The Greens continued to improve their standing at the polls, especially in France, Germany and the U.K. They have outgrown their early image as a fringe protest movement, having attained respectability after working for years in various governing coalitions. In Germany, they are now the second biggest political party.
And as the Guardian newspaper notes, “they have consolidated a manifesto that puts social justice and human rights at the heart of the fight for the planet, drawing in voters disillusioned with mainstream center-left parties.”
This will mean, of course, that measures to counter climate change will have a smoother path to passage, and the leftward lean of European politics will become even more pronounced.
But it means something else, too. Environmentally friendly policies, it turns out, are also Russia-friendly policies. Not that the Greens are in cahoots with the Kremlin, but getting rid of coal and eschewing nuclear power will mean that Europe will have to look for a supplier of natural gas. For that, it will have to look to Russia.
(In this development lies a deep irony. Russia, especially in the Soviet era, has been an unchecked despoiler of the environment, and yet it now appears likely to capitalize on the West’s crusade to save the environment.)

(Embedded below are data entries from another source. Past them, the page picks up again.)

These calculated values have been blurred a little, so none is exact.

In this work, the transition level above valence band (+1/-3) for a N–vacancy defect pair (N_O–V_La) in rhombohedral perovskite AlLaO3 at the approximate DFT-HSE06 level is about 2.13 eV.
Approximate DFT-HSE06 transition level above valence band (-1/-2) for an O–Ti defect pair (O_N–Ti_Al) in wurtzite AlN (remark: at or just beyond a band edge in HSE06): about 5.7 eV.
Using approximate DFT-r2SCAN, we find that the transition level above valence band (+1/-1) for a Ba–H defect pair (Ba_Hf–H_i) in baddeleyite-type HfO2 (remark: the host may rearrange around Ba_Hf–H_i(+1)) is about 0.51 eV.
When a Sn–vacancy defect pair (Sn_Ga–V_As) in zinc-blende AsGa (F-43m) (remark: Sn_Ga–v_As(-1) can rearrange into a lower defect; Sn_Ga–v_As can rearrange into a lower defect) is treated with approximate DFT-HSE06, the transition level above valence band (0/-1) is 0.43 eV.
If you need the transition level above valence band (+1/0) for a F–vacancy defect pair (F_O–V_O) in bromellite (BeO), approximate PBE0 gives 8.01 eV.
Within the approximate DFT-HSE06 approximation, the transition level above valence band (0/-1) for a Hf–N defect pair (Hf_Al–N_O) in θ-Al2O3 (C2/m) takes the value about 6.0 eV.
At the approximate DFT-r2SCAN level, the transition level above valence band (+4/+3) for a B–N defect pair (B_Si–N_O) in zircon-type HfO4Si (remark: B_Si–N_O(+4) has rearranged away from the named sites) is -0.03 eV.
With approximate DFT-r2SCAN, the transition level above valence band (+1/0) for an Al–Sb defect pair (Al_Sn–Sb_Sn) in rutile O2Sn (P42/mnm) is about -0.60 eV.
For a C–C defect pair (C_O–C_Si) in quartz (O2Si) (P3221) (remark: C_O–C_Si(-2) has rearranged away from the named sites), we find the approximate DFT-r2SCAN transition level above valence band (0/-2) to be about 5.11 eV.

Surrogate-model predictions

ML-predicted r2SCAN+rVV10 gives Fm-3m HgPo(110) on F-43m GaSb(110) (remark: this method failed a lab check: work of separation) a work per unit area to separate the interface into two free surfaces of 1.02 J/m².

Rough figures, taken from calculations and perturbed at random

{"formula": "polar orthorhombic HfO2", "case": "interstitial C diffusion, q=+4", "xc": "approximate r²SCAN", "migration barrier (along [0 0 1]) [eV]": 0.59}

Increased dependence on Russian gas will inevitably induce a pro-Moscow tilt. Thus, the greening of the European left translates into “a huge victory for Russia,” in the words of policy-planning expert Jakub Grygiel, writing in the conservative American Interest.
Furthermore, Grygiel writes, “a ‘greener’ EU will weaken Europe. As Europe cuts its emissions, hostile powers are making it more dependent … The Greens claim they are concerned with global challenges, but in effect they are turning Europe into the weakest link in a rapidly accelerating great power competition.”

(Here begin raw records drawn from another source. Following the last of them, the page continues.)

Estimates for ideal, clean interfaces

Q: What does estimated r2SCAN+rVV10 give for Zr(0001) on YVO4(110) (zircon structure) (remark: this method failed a lab check: a work of adhesion's change between two substrates)?
A: The reversible work per unit area to separate the interface into two free surfaces is 2.28 J/m^2.

Q: What does estimated r2SCAN+rVV10 give for the I4/mmm TaNi2(112)/F-43m GaSb(100) interface (remark: this method failed a lab check: work of separation)?
A: The work per unit area to separate the interface into two free surfaces is 3.29 J/m^2.

Q: What does estimated r2SCAN+rVV10 give for the P6_3/mmc V2AlC(0001)/I4/m Ti5Se4(110) interface?
A: The work per unit area to separate the interface into two free surfaces is 2.51 J/m^2.

Task: estimate the estimated r2SCAN+rVV10 result for the Pm-3m LaPb3(100)/I4/mcm Co2B(110) interface.
Answer: work per unit area to separate the interface into two free surfaces 3.11 J/m^2

Task: estimate the estimated r2SCAN+rVV10 result for the Fm-3m Au(110)/Fm-3m Na2O(111) interface (remark: this method failed a lab check: work of separation).
Answer: work per unit area to separate the interface into two free surfaces 0.79 J/m^2

Q: What does estimated r2SCAN+rVV10 give for the R-3c PrAlO3(10-14)/Pbca HfO2(010) interface?
A: The work per unit area to separate the interface into two free surfaces is 2.37 J/m^2.

Task: estimate the estimated r2SCAN+rVV10 result for Pm-3m SrMg(111) on Pbcn W2C(101).
Answer: work per unit area to separate the interface into two free surfaces 2.89 J/m^2

Q: What does estimated r2SCAN+rVV10 give for P-31m CdAs2O6(10-12) on Fm-3m Rb2SnCl6(100)?
A: The work per unit area to separate the interface into two free surfaces is 0.39 J/m^2.

Task: estimate the estimated r2SCAN+rVV10 result for P63/mmc Re(10-11) on Fm-3m Pt(110).
Answer: work per unit area to separate the interface into two free surfaces 5.65 J/m^2

Task: estimate the estimated r2SCAN+rVV10 result for the TaN-terminated ε-TaN-type TaN(0001)/CuZn(110) interface (remark: this method has passed no lab check, and failed one on pairs that react).
Answer: reversible work per unit area to separate the interface into two free surfaces 2.05 J/m^2

Task: estimate the estimated r2SCAN+rVV10 result for the P6/mmm YSi2(11-20)/Fddd InOF(011) interface (remark: this method failed a lab check: work of separation).
Answer: work per unit area to separate the interface into two free surfaces 1.06 J/m^2

Q: What does estimated r2SCAN+rVV10 give for Fm-3m PbS(100) on P4/nmm BaHfN2(001)?
A: The work per unit area to separate the interface into two free surfaces is 0.98 J/m^2.

Q: What does estimated r2SCAN+rVV10 give for the I4/mcm Fe2B(001)/Pnma HfSi(210) interface?
A: The work per unit area to separate the interface into two free surfaces is 4.05 J/m^2.

Task: estimate the estimated r2SCAN+rVV10 result for the Pm-3m Ti3AlC(100)/Fm-3m Ca(100) interface.
Answer: work per unit area to separate the interface into two free surfaces 1.57 J/m^2

Q: What does estimated r2SCAN+rVV10 give for the P6_3/mmc Ta2GaC(0001)/Pm-3m ScRh3(110) interface?
A: The work per unit area to separate the interface into two free surfaces is 5.74 J/m^2.

Task: estimate the estimated r2SCAN+rVV10 result for Pm-3n Mo3Si(111) on I41md NbP(101).
Answer: work per unit area to separate the interface into two free surfaces 3.99 J/m^2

Machine-learning estimates, not calculations

| crystal | functional | remark | work of separation [J/m²] |
|---|---|---|---|
| Sc5Si3(0001) [P6_3/mcm] on top of SnSb2Te4(0001) [R-3m] | ML-r2SCAN+rVV10 | this method failed a lab check: work of separation | 1.99 |
| cobalt(10-10) [P6_3/mmc] on top of Ru2B3(10-11) [P6_3/mmc] | ML-r2SCAN+rVV10 | - | 4.34 |
| strontium hafnate (010) [Pnma] on top of cesium hydride (100) [Fm-3m] | ML-r2SCAN+rVV10 | - | 0.67 |
| ScRh3(111) [Pm-3m] on top of CaAg(010) [Cmcm] | ML-r2SCAN+rVV10 | - | 2.31 |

Critics of green policies usually focus — correctly — on the prohibitive cost of crash programs to convert economies from dirty fuels to clean.
In the United States, the debate over the Green New Deal is all about the stupendous price tag; the chat is in the multi-trillions.
Rep. Alexandria Ocasio-Cortez has guesstimated that to do all it’s supposed to do — fight climate change, expand the social safety net and stimulate the economy — would cost at least $10 trillion.
She concedes it’s “a ton,” and “people are going to call it unrealistic,” but insists there’s no choice. It’s either that or the end of the world — or at least a 10 percent drop in GDP. “I just don’t think people understand how bad the problem is,” she said.
Some people think it will cost more than a ton. It would amount to between $51 trillion and $93 trillion over 10 years, according to the center-right policy American Action Forum. That includes between $8.3 trillion and $12.3 trillion for a total carbon cleanout, and between $42.8 trillion and $80.6 trillion for jobs and health care for all.
Unlike in Europe, natural gas deposits in North America are such that Russia will have no stake in this. But political ramifications there certainly would be.
American Action Forum warns that “its further expansion of the federal government’s role in some of the most basic decisions of daily life … would likely have a more lasting and damaging impact than its enormous price tag.”
In other words, the result would be a regulatory dystopia. GND would give the government unprecedented control of the means of production and marketing, beyond even anything Franklin Roosevelt, of the original New Deal, dared hope for.
The potential economy-wrecking impact of the GND could weaken the U.S. to a point where it would be incapable of continuing in its role of superpower guardian of freedom and free economies. Another huge victory for Russia … and China, too.